**WORK TASK**
According to the "Dead Space 2" review, what is the name of the place where Isaac awakens?

With its predecessor “Dead Space” lacking in variety and requiring the main character Isaac Clarke to constantly backtrack his way into the same scripted scares, Electronic Arts and Visceral’s newest installment does the opposite. “Dead Space 2” keeps you moving through a psychosis-inducing horror house, filled to the brim with some of the scariest monsters only a team of incredibly sick human beings could invent.
Beginning three years after the final events of the first game, Isaac awakens in the Sprawl, a civilian bubble built into one of Saturn’s moons. Instead of finding himself trapped on an abandoned “planet cracker” like the USG Ishimura from the initial installment, Isaac must navigate a massive station that was once home to happy families, supermalls and daycares. That’s right, there are evil babies.
In the first few seconds, we learn that Isaac hasn’t escaped from what he thought was once destroyed. His nightmare has followed him and he must now fight for his own sanity while trying to destroy the illusion of his dead girlfriend that haunts his mind. Is she really talking to him, or is it a figment of his imagination? Or perhaps, is it an alien marker trying to trick him so he can’t foil its evil plot a second time?

**DATA UNDER STUDY**
First-principles data

With WC, we obtain for Al<sub>2</sub>S<sub>2</sub>Se (space group I4<sub>1</sub>md, #109) a conduction-band effective mass of 0.38 m₀.
Calculations on Ta<sub>La</sub> in tetragonal lanthanum vanadate (substituted fraction x = 1/6) with GGA-PBEsol yield a cell length a of 7.388 Å, a lattice parameter c of 6.389 Å, an average nearest-neighbor distance at the 8-coordinate dopant site of 2.226 Å and a relative variation of the volume per atom of -2.712 %.
With GGA-PBEsol, we obtain for CdZn<sub>2</sub>Be<sub>3</sub>Se<sub>3</sub>Te<sub>3</sub> (space group P31m, #157) a computed E<sub>gap</sub> of 1.31 eV.
Calculations on P<sub>S</sub> in TiAg<sub>2</sub>MgS<sub>4</sub> (space group I-4, #82) (substituted fraction x = 1/16) with LDA (remark: doubtful: it includes the strain energy of another functional's geometry) yield a ΔE<sub>sub</sub> of 2.46 eV.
First-principles data

* hexagonal vanadium diboride: r²SCAN, for the best-conducting or the mean polarisation (remark: above a zero of ε1 at 0.78 eV that is too damped to count) energy of the lowest plasmon for the best-conducting or the mean polarisation 11.70 eV
* monoclinic Ca2 Ni3 O8 in No. 12: r²SCAN+U energy of formation -1.59 eV/atom
* Nb2Se3 in P21/m: r²SCAN+rVV10 density 6.93 g/cm³, energy above competing phases 29 meV/atom, cohesive energy 5.35 eV/atom, states at Fermi level 0.40 per eV per atom; vs lab value: density 7.012 g/cm³ (Mo2S3 type, X-ray density, X-ray diffraction)
* monoclinic Ge2 P4 Sr3 in No. 14: AMSET without the carriers' screening of phonons (r²SCAN's bands fitted to HSE06's, with spin-orbit coupling) share of polar phonons in the pure crystal's scattering of holes at 600 K 98 %, ratio of the best axis's peak power factor with holes at 600 K by AMSET to the worst axis's at that doping 3.2, peak power factor with holes at 600 K by AMSET along the best axis 6.0 μW/(cm K²), conductivity with 10¹⁹ holes per cm³ at 600 K by AMSET 16 S/cm, mobility with 10¹⁹ holes per cm³ at 600 K by AMSET 10 cm²/(V s)
* chalcopyrite BeSiAs2: strained cells' stresses (r²SCAN+rVV10) longitudinal modulus, as AMSET was given it 171 GPa
* tetragonal C4 Nb1 Ta4 in No. 87: DFT (r2SCAN) shear modulus 180 GPa, Young's modulus 445 GPa
* MgHfO3 in R3c: DFT (r2SCAN) density 7.33 g/cm³, energy above competing phases 32 meV/atom, cohesive energy 6.76 eV/atom
* orthorhombic Co1 Fe1 Zr1 in No. 74, (211) surface: DFT (r2SCAN) surface energy 2.26 J/m2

Computed values

| crystal | symmetry | case | functional | remark | result | experiment |
|---|---|---|---|---|---|---|
| YLuO$_3$ | P$\bar{3}$m1 | at the lattice parameters of LaLuO$_3$ | RPBE | - | calculated smallest direct gap 3.959 eV | - |
| WReS4 | - | sheet | DFT (PBE) | - | density of states within about 0.2 eV of the Fermi level 0.536 states/eV per atom | - |
| spinel MgNi$_2$O$_4$ | - | non-spin-polarized | r2SCAN meta-GGA | doubtful | density of states within about 0.4 eV of the Fermi level 0.895 states/eV per atom | - |
| TaNbS$_5$ | I4mm | at 2 gigapascals | DFT (PBEsol) | - | calculated band gap 0.00 eV | - |
| AuCuAl4 | Cccm | -1.2% uniaxial strain along [100] | DFT (PBEsol) | - | density of states within about 0.4 eV of the Fermi level 0.344 states/eV per atom; energy relative to the unstrained cell 1.018 meV/atom; uniaxial stress, positive in tension -2.129 GPa | - |
| SiC | P3m1 | - | DFT (PBE) | - | volume 10.9 Å³/atom | SiC (24-layer polytype, R3m): volume 10.37 Å³/atom (diffraction) |
| ordered Zr$_{0.5}$Hf$_{0.25}$Ti$_{0.25}$O$_2$ | Immm | -1.6% isotropic strain within the (001) plane | DFT (PBEsol) | - | longest distance from Zr to its first shell of neighbours 2.109 Å; strain normal to the (001) plane 0.580 % | - |
| ordered AlP$_{0.5}$Sb$_{0.5}$ | P$\bar{4}$m2 | - | DFT (PBEsol) | - | volume 24.6 Å³/atom | - |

{"compound": "hexagonal MgKAs(112̄0) slab", "space_group": "#186", "system": "4.5 Å slab", "method": "PBEsol", "computed minimum direct band gap [eV]": 1.029}
{"compound": "columbite-type tin dioxide(001) slab", "system": "5.3 Å slab", "observed": "SnO2 (Pbcn): band gap = 3.74 eV (film, optical transmission)", "method": "HSE06@PBE", "computed minimum direct band gap [eV]": 2.158}
{"compound": "cubic ScKRb₂H₆", "space_group": "#225", "method": "HSE03", "computed minimum direct band gap [eV]": 4.085}
{"compound": "tetragonal AlIn₂As₃(100) slab", "space_group": "#119", "system": "6.3 Å slab", "method": "HSE06@PBE", "computed minimum direct band gap [eV]": 1.446}
{"compound": "4H-silicon carbide", "space_group": "#186", "observed": "SiC (3C, F-43m): smallest direct gap = 6.0 eV (298 K)", "method": "r2SCAN", "computed minimum direct band gap [eV]": 3.785}
{"compound": "ZrSiO4", "space_group": "I-4m2", "system": "(100) surface, 3.8 Å film", "method": "HSE06@PBE", "computed minimum direct band gap [eV]": 5.753}
{"compound": "trigonal PtRb₂C₂(112̄0) slab", "space_group": "#164", "system": "8.2 Å slab", "method": "PBEsol", "computed minimum direct band gap [eV]": 0.522}
{"compound": "SiO2", "space_group": "Cc", "observed": "SiO2 (P42/mnm): optical gap = 8.75 eV (single crystal, 290 K, optical absorption threshold)", "method": "LDA", "computed minimum direct band gap [eV]": 5.378}
{"compound": "monoclinic Bi₂Sb₄Se₆Te₃", "space_group": "#12", "system": "free-standing 2D crystal, thickness 1 layer", "method": "PBE+D3(BJ)", "computed minimum direct band gap [eV]": 1.137}
{"compound": "tetragonal PbMgO₂", "space_group": "#99", "method": "HSE06@PBE", "computed minimum direct band gap [eV]": 2.661}
{"compound": "monoclinic AlGa₃N₃P", "space_group": "#8", "method": "r²SCAN+rVV10", "computed minimum direct band gap [eV]": 0.428}
{"compound": "monoclinic KSbSe₂(001) slab", "space_group": "#13", "system": "18.8 Å slab", "method": "HSE06@PBE", "computed minimum direct band gap [eV]": 1.702}
{"compound": "tetragonal γ-lithium aluminate", "method": "HSE06@PBE", "computed minimum direct band gap [eV]": 6.298}
{"compound": "rock-salt RbBr", "space_group": "Fm-3m", "system": "(110) surface, 14.5 Å film", "observed": "bulk RbBr (rocksalt, Fm-3m): band gap = 7.4 eV", "method": "PBE0@PBE", "computed minimum direct band gap [eV]": 5.697}
{"compound": "monoclinic Ga₆PAs₅", "space_group": "#8", "method": "PBE", "computed minimum direct band gap [eV]": 0.369}
{"compound": "tetragonal zinc thiogallate(101) slab", "space_group": "#121", "system": "13.9 Å slab", "method": "HSE06+D4", "computed minimum direct band gap [eV]": 3.105}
Simulation summary

Crystal, Space group, Theory, Result, experiment
Pt₄RuLa₇, #8, r2SCAN, plasma frequency ωp 2.35 eV; square root of the mean-square Fermi velocity 2.95 ×10⁵ m/s; figure of merit ρ0λ 28.0 ×10⁻¹⁶ Ω m²; smallest intraband plasma frequency 2.16 eV; maximum Drude plasma frequency 2.61 eV; best-axis ρλ 23.2 ×10⁻¹⁶ Ω m², -
SnHfS₃, #62, r2SCAN+rVV10, shear modulus G 21.3 GPa; tensile modulus 52.6 GPa; negative ratio of transverse to axial strain 0.23; density 5.52 g/cm3; incompressibility K 30.1 GPa; A^U 1.5, "density = 5.578 g/cm³ (orthorhombic, calculated from X-ray cell)"
Sn₄RhNiSr₂, #38, r2SCAN, position of the reflectivity dip 590 nm; reflectivity at the bottom of the spectral dip 40 %, -
Ga₈Pd₃Mg₃, #71, r2SCAN, Pd 4d partial density of states at the Fermi level per eV per Pd atom 0.16; Ga 4s partial density of states at the Fermi level per eV per Ga atom 0.052; Ga 4p partial density of states at the Fermi level per eV per Ga atom 0.33, -
InPt₂Ce, #194, r2SCAN, magnetic polarization J 0.12 T; P(EF) 54 %, -
ScRuAl2, P21/m, r2SCAN, plasma frequency ωp 3.52 eV; square root of the mean-square Fermi velocity 4.36 ×10⁵ m/s; figure of merit ρ0λ 18.3 ×10⁻¹⁶ Ω m²; smallest intraband plasma frequency 3.11 eV; maximum Drude plasma frequency 4.03 eV; best-axis ρλ 13.1 ×10⁻¹⁶ Ω m², -
Pd3AgZn, C2/m, r2SCAN, volume-normalized absorption cross section of a small nanosphere in water (400–700 nm) 21 μm²/μm³; volume-normalized absorption cross section of a small nanosphere in water (700–1350 nm) 5.4 μm²/μm³, -
ordered In₁.₅Al₀.₅F₃, #69, r2SCAN, VB1–VB2 splitting 0.24 eV, -
Mn8Co, I4/mmm, r2SCAN, shortest Mn–Co bond length 2.57 Å; distance between nearest manganese atoms 2.61 Å, -
GeAsTe₃, #11, r2SCAN+rVV10, (ρλ)_max (worst transport axis) 69.8 ×10⁻¹⁶ Ω m², -
GaIn₂MnO₆, #1, r2SCAN+U shifted to the HSE06 gap, "n(589 nm) at 64° from the b axis 2.05; refractive index at 589 nm at 6° to the c axis 2.18; n (λ = 589 nm, E at 23° to a) 2.23", -
Ba3SrIn4, P4/mmm, r2SCAN, plasma frequency ωp 0.87 eV; square root of the mean-square Fermi velocity 3.15 ×10⁵ m/s; figure of merit ρ0λ 232 ×10⁻¹⁶ Ω m²; smallest intraband plasma frequency 0.80 eV; maximum Drude plasma frequency 0.91 eV; best-axis ρλ 212 ×10⁻¹⁶ Ω m², -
Computed values

Within hybrid DFT (HSE06), triclinic copper metavanadate (CuV2O6) (space group P-1, no. 2) (-1% [001] uniaxial strain) is found to have a volume of 13 Å³/atom.

Within DFT (PBEsol), Sr2NaLaIr (space group P4/mmm) is found to have a resistivity times mean free path, ρλ (in the basal plane) of 28.62 10⁻¹⁶ Ω m², a resistivity times mean free path, ρλ (along c) of 29.08 10⁻¹⁶ Ω m², a Poisson's ratio (Hill average) of 0.279, a longitudinal speed of sound in a polycrystal of 3.420 km/s, a transverse speed of sound in a polycrystal of 1.894 km/s and an elastic Debye temperature of 185.4 K.

tetragonal scandium niobate (ScNbO4) (space group I4_1/a, no. 88) was studied in DFT (PBEsol) (remark: without LO-TO splitting), where its top optical phonon equals 775 cm-1.

Within PET-OMat-S (machine-learned potential), orthorhombic Pt2NiGe (space group Fmmm, no. 69) is found to have a volume of 14 Å³/atom.

orthorhombic TiGeO4 (space group Cmmm, no. 65) was studied in PET-OMAD-S (machine-learned potential) (remark: without LO-TO splitting), where its top optical phonon equals 789 cm-1.

orthorhombic Ba5P4 (space group Cmce, no. 64) was studied in DFT (r2SCAN) (remark: without LO-TO splitting), where its top optical phonon equals 366 cm-1.

Within hybrid DFT (HSE06), trigonal TiSi2C3 (space group P3m1, no. 156) (remark: doubtful: it includes the strain energy of another functional's geometry) is found to have an energy of formation of -0.2 eV/atom.

orthorhombic W2Re (space group Cmmm, no. 65) was studied in AM05 (remark: doubtful: it includes the strain energy of another functional's geometry), where its energy of formation equals 0.1 eV/atom.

{"formula": "Zr-Ni-Ir-Sn compound ZrNiIrSn", "sg": "F-43m", "xc": "r2SCAN", "reflectance (λ = 450 nm) [%]": 44, "reflectance (λ = 550 nm) [%]": 44, "reflectance (λ = 633 nm) [%]": 50, "reflectance (λ = 650 nm) [%]": 48}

Calculated properties

formula & system & method & remark & result \\
\hline
amorphous InGaZnO4 surface at a coverage of 6.9 OH per nm² & surface O atom (bonded to In, and to Ta of the adsorbate; accepting an H bond from O; 0.1 Å above the adsorbate-free surface's top heavy atom) beside intact adsorbed TaCl5, coverage 0.86 per nm² & r2SCAN+rVV10 & one small patch, and a learned potential made the glass; the surface is metastable, as it has a lower form; at best metastable, as a reacted form is lower; a bond of the surface opens & O–In bond length 2.26 Å; length of the O-Ta bond to the adsorbed species 1.82 Å; r(H···A) as hydrogen-bond acceptor from O–H 1.57 Å \\
gas-phase reaction InH2Br → InHBr + H & - & a collision-limit estimate on ωB97M(2)//PBE0-D3(BJ) & not checked against measurements & log10 of the upper-bound first-order rate constant (s⁻¹) in the high-pressure limit at 200 °C -15.1; log10 of the upper-bound first-order rate constant (s⁻¹) in the high-pressure limit at 300 °C -9.5; log10 of the upper-bound first-order rate constant (s⁻¹) in the high-pressure limit at 400 °C -5.6 \\
amorphous AlOF & ligand transfer F* + Al(CH3)3 → CH3* + AlF(CH3)2, which hands CH3 to a top Al atom (originally bonded to 4 F and 2 O), 1.39 nm² cell & HSE06-D3(BJ)//r2SCAN+rVV10 & not checked against measurements; one site of one small amorphous model; the starting site has a lower form & initial-state adsorption energy E_ads (negative values indicate binding) -1.52 eV; reaction energy ΔE = E(separated products) − E(separated reactants) 0.09 eV \\
rutile (110) TiO2/GeO2 SL & 2 and 1 cation planes in turn, stress-free, space group Cmmm, the ideal rutile cell's axes a ≤ b & r2SCAN+rVV10 & not checked against measurements & unit-cell edge length a 4.534 Å; b-axis lattice constant 4.534 Å; c 2.921 Å; volume per f.u. 30.02 Å3 \\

At the r²SCAN+rVV10 level, La2Ni3Pt [R-3m] (on the lattice of Ca2PtNi3) shows a D(E) averaged from about 0.2 eV below to about 0.2 eV above EF of 0.542 states/eV per atom. At the MACE-MPA-0 (machine-learned potential) level, GeMnSm [P4/nmm] (remark: without LO-TO splitting) shows an ω_max(Γ) of 187 cm^-1. At the rVV10 level, C20H12I2N4O4 [Cc] shows a bulk modulus K of 11 GPa. According to r²SCAN, CNNbW [Pm] (-1.5% biaxial strain in the (001) plane, other dimensions held) (remark: doubtful) has an E_strain of 9.416 meV atom⁻¹. At the r²SCAN level, BaSiO3 [R-3m] (+1.5% biaxial strain in the (0001) plane) shows a mh* (harmonic average over directions) of 1.846 m₀ and an average in-plane normal stress (+ tensile, − compressive) of 5.115 GPa. At the r²SCAN level, Mg2Cd2S3Te [R3m] shows a C33 of 88.67 GPa, a C44 of 14.09 GPa, a ν (Hill average) of 0.354, a polycrystalline longitudinal elastic wave velocity vl of 4.419 km s⁻¹, an isotropic aggregate VS of 2.102 km s⁻¹ and a Debye temperature ΘD from the average sound velocity of 236.0 K. At the GGA-PBEsol level, BaTiSn2O6 [P4mm] shows a ΔHf of -2.3 eV/atom. According to PET-MAD-S 1.6 (machine-learned potential), CNb [F-43m] has a ΔHf of -0.1 eV/atom. In the lab, CNb (fcc, Fm-3m) shows a formation enthalpy of -140.6 kJ/mol, or -0.7286 eV/atom (298 K). At the GGA-PBEsol level, NbRu5CuAl5 [I-4m2] shows a ΔHf of -0.6 eV/atom. At the GGA-PBEsol level, C4Ta3W [Pm-3m] shows a ΔHf of -0.5 eV/atom. According to r²SCAN, AgHfS4Sc [Imma] (-3% uniaxial strain along [010], other dimensions held) has an E_strain of 7.271 meV atom⁻¹ and a uniaxial stress (tension positive) of -3.496 GPa. At the r²SCAN level, AgAlHfPd [P42/mmc] (remark: doubtful) shows an E − E(F-43m ordering) of 9.999 meV atom⁻¹.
Calculated properties

K$_2$MgO$_2$ (Immm) was studied in HSE06@PBE, where its theoretical smallest direct gap equals 2.625 eV.
Ca3CdF8 (Cmmm) (-3% uniaxial strain along [001], other dimensions held) was studied in SevenNet-l3i5 (machine-learned potential), where its energy relative to the unstrained cell equals 5.141 meV/atom and its uniaxial stress, positive in tension equals -4.033 GPa.
Within PBEsol, Mo$_3$C$_2$Si (P6$_3$/mmc) is found to have a bulk modulus of 267 GPa.
Within r2SCAN, a 2D form of GeBiSbTe4 (uniaxial Δa/a_0 = +3%, with a the shortest lattice vector) (remark: doubtful: the k-points may have missed a band edge, or a crossing of bands) is found to have a theoretical smallest direct gap of 1.013 eV.
Within r2SCAN, CaI$_2$ (calcium diiodide) (Pnnm) (uniaxially strained by +1.6% along [010]) is found to have a lowest optical phonon at the zone centre (negative if imaginary) of 32.09 cm⁻¹, a mean electronic relative permittivity of 3.547 and a long-wavelength refractive index (mean over directions) of 1.883. In experiments on unstrained CaI2 (P-3m1), the refractive index is 1.8 (at 410 nm).
Ti2NbAlC2 (P3m1) (at 12 GPa) was studied in PBE, where its lattice constant a equals 3.048 Å, its lattice constant c equals 18.28 Å, its density equals 5.413 g/cm³, its mean distance to the nearest neighbour equals 2.211 Å, its shortest distance from Al to its first shell of neighbours equals 2.775 Å and its longest distance from Al to its first shell of neighbours equals 3.048 Å.
ZnO (zinc monoxide) was studied in PBE (remark: without LO-TO splitting), where its highest zone-center phonon equals 511 cm⁻¹. In experiments on it, the highest zone-centre phonon is 551.7 cm⁻¹ (single crystal, 10 K, inelastic neutron scattering).
LiTi$_8$O$_{13}$ (R$\bar{3}$) (P = 2 GPa) was studied in PBEsol, where its change in volume equals -1.144 %.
Computed values

1. Pd4SnSb3 (Imm2): r²SCAN CIELAB lightness 86, CIELAB a* -1, b* (CIELAB color) 12, C*<sub>ab</sub> 12
2. BaIn<sub>11</sub>Ga (C2/m, #12): r²SCAN Ba 5d contribution to N(E<sub>F</sub>) in states per eV per Ba atom 0.45, In 5s contribution to N(E<sub>F</sub>) in states per eV per In atom 0.12, In 5p contribution to N(E<sub>F</sub>) in states per eV per In atom 0.31, Ga 4s contribution to N(E<sub>F</sub>) in states per eV per Ga atom 0.13, Ga 4p contribution to N(E<sub>F</sub>) in states per eV per Ga atom 0.30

Crystal & Space group & System & Functional & Remark & γ$_{surf}$ [J/m²] \\
\hline
MoPt$_2$ & Immm, no. 71 & (0 0 1)-oriented surface, 16.5 Å film & optB88-vdW & doubtful: it includes the strain energy of another functional's geometry & 2.53 \\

{"formula": "carbon-doped oxide (SiCOH) with two CH3 for every three Si (amorphous Si27C18O45H54 model)", "case": "one CH4 molecule, at one cell's lowest site, centred 3.05 Å from the nearest atom of the undisturbed glass, closest contact H to H 2.53 Å, at rest", "xc": "r2SCAN+rVV10", "remark": "the glass is a bond-switching model", "13th highest harmonic normal-mode frequency of the gas species with the glass network fixed [cm-1]": 130}
{"formula": "a-Si3N4 with an areal density of 4.3 per nm² for NH2 and 4.3 per nm² for NH", "case": "reaction [C4H11N]* + MoO2Cl2 → [C4H11N]·MoO2Cl2 at a full inhibitor layer of butylamine (bound by BuNH2 → C4H11N*; 1.7 per nm²), 1.16 nm² cell", "xc": "rev-vdW-DF2//r2SCAN+rVV10", "remark": "not checked against measurements; an unconfirmed saddle; its edge-sharing tetrahedra may be unusually reactive; one patch of a glass that a learned potential made; the slab has a lower form", "ETS − E(separated reactants) [eV]": -0.91, "activation barrier from the adsorbed state [eV]": 0.73}
{"formula": "3C-SiC", "sg": "F-43m", "case": "interstitial H, in its lowest form at each charge", "xc": "r2SCAN", "remark": "not checked against measurements", "lowest eigenvalue of the elastic dipole tensor in charge state +1, with the Fermi level at the VBM (positive for lattice expansion) [eV]": -0.9, "P2 (principal elastic dipole components ordered P1 ≤ P2 ≤ P3, positive = expansive), q = +1, EF = E_VBM [eV]": 4.3, "elastic dipole tensor, max. principal value (q = +1, EF at VBM, > 0 for expansion) [eV]": 5.6}
{"formula": "Al_Ga near the a-SiO2/a-InGaZnO4 interface (model 2)", "case": "4.1 Å into the amorphous InGaZnO4 from interface 1", "xc": "HSE06", "remark": "one site in one model; shallow levels aren't counted", "charge state stable throughout the band gap of amorphous InGaZnO4 [e]": 0.00}
{"formula": "amorphous HfO2 with 6.7 OH per nm²", "case": "reaction O-H* + HfCp2Me2 → O-Hf(C5H5)Me2* + CpH (HfCp2Me2 = bis(cyclopentadienyl)dimethylhafnium) at a full inhibitor layer of butanethiol (bound by BuSH + OH* → C4H9S* + H2O; 3.3 per nm²), less one molecule per cell,, 1.19 nm² cell", "xc": "ωB97M-V//r2SCAN+rVV10", "remark": "not checked against measurements; one patch of a glass that a learned potential made", "ETS − E(separated reactants) [eV]": 0.32, "activation barrier from the adsorbed state [eV]": 1.26, "ΔETS = ETS(with inhibitor) − ETS(without inhibitor), best site on each surface [eV]": 0.27, "ΔE_rxn (separated reactants → adsorbed products) [eV]": -0.87, "ΔE, separated reactants → separated products [eV]": -0.45}
{"formula": "B2/RuSi(110) (CsCl-type, Ru/Si-terminated)", "xc": "rev-vdW-DF2", "minimum adsorbate–surface B–Si distance [angstrom]": 1.98, "minimum adsorbate–surface B–Ru distance [angstrom]": 2.03, "B–B bond distance in the adsorbate [angstrom]": 1.68}
{"formula": "one Fe atom on free-standing monolayer 1H-WSe2 with a vacancy of one W and three of its Se neighbours (cut from the upper face)", "xc": "rev-vdW-DF2 on r2SCAN+rVV10 geometries", "remark": "the same calculation in r2SCAN+rVV10 missed its lab check", "binding strength at the deepest site, measured from the isolated atom (positive if bound) [eV]": 5.29, "most favourable site energy, adatom on the perfect sheet taken as zero [eV]": -3.76}
{"formula": "a single Mo adatom on W(110) under 3% of biaxial compression", "xc": "RPBE", "remark": "not checked against measurements", "minimum activation energy for surface diffusion by hopping [eV]": 0.753}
Calculated properties

CaLa$_2$InH [P4/mmm, tetragonal]; r2SCAN; magnetic moment: 0.17 μB/atom
LiZrIr$_2$ [P6$_3$/mmc, hexagonal]; r2SCAN; density: 12.26 g/cm³; cohesive energy: 5.83 eV/atom; states at Fermi level: 1.10 per eV per atom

Calculated properties

| Formula | Space group | Case | Method | Result |
|---|---|---|---|---|
| orthorhombic N4 Sc3 V1 | Cmmm | - | r2SCAN | atomic volume 10.7 Å3/atom |
| rhombohedral Os1 Rh36 Sn23 | R3 | spin-restricted | r2SCAN | enthalpy of formation -0.29 eV atom⁻¹ |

**SOLUTION FOR THIS EXERCISE**
The Sprawl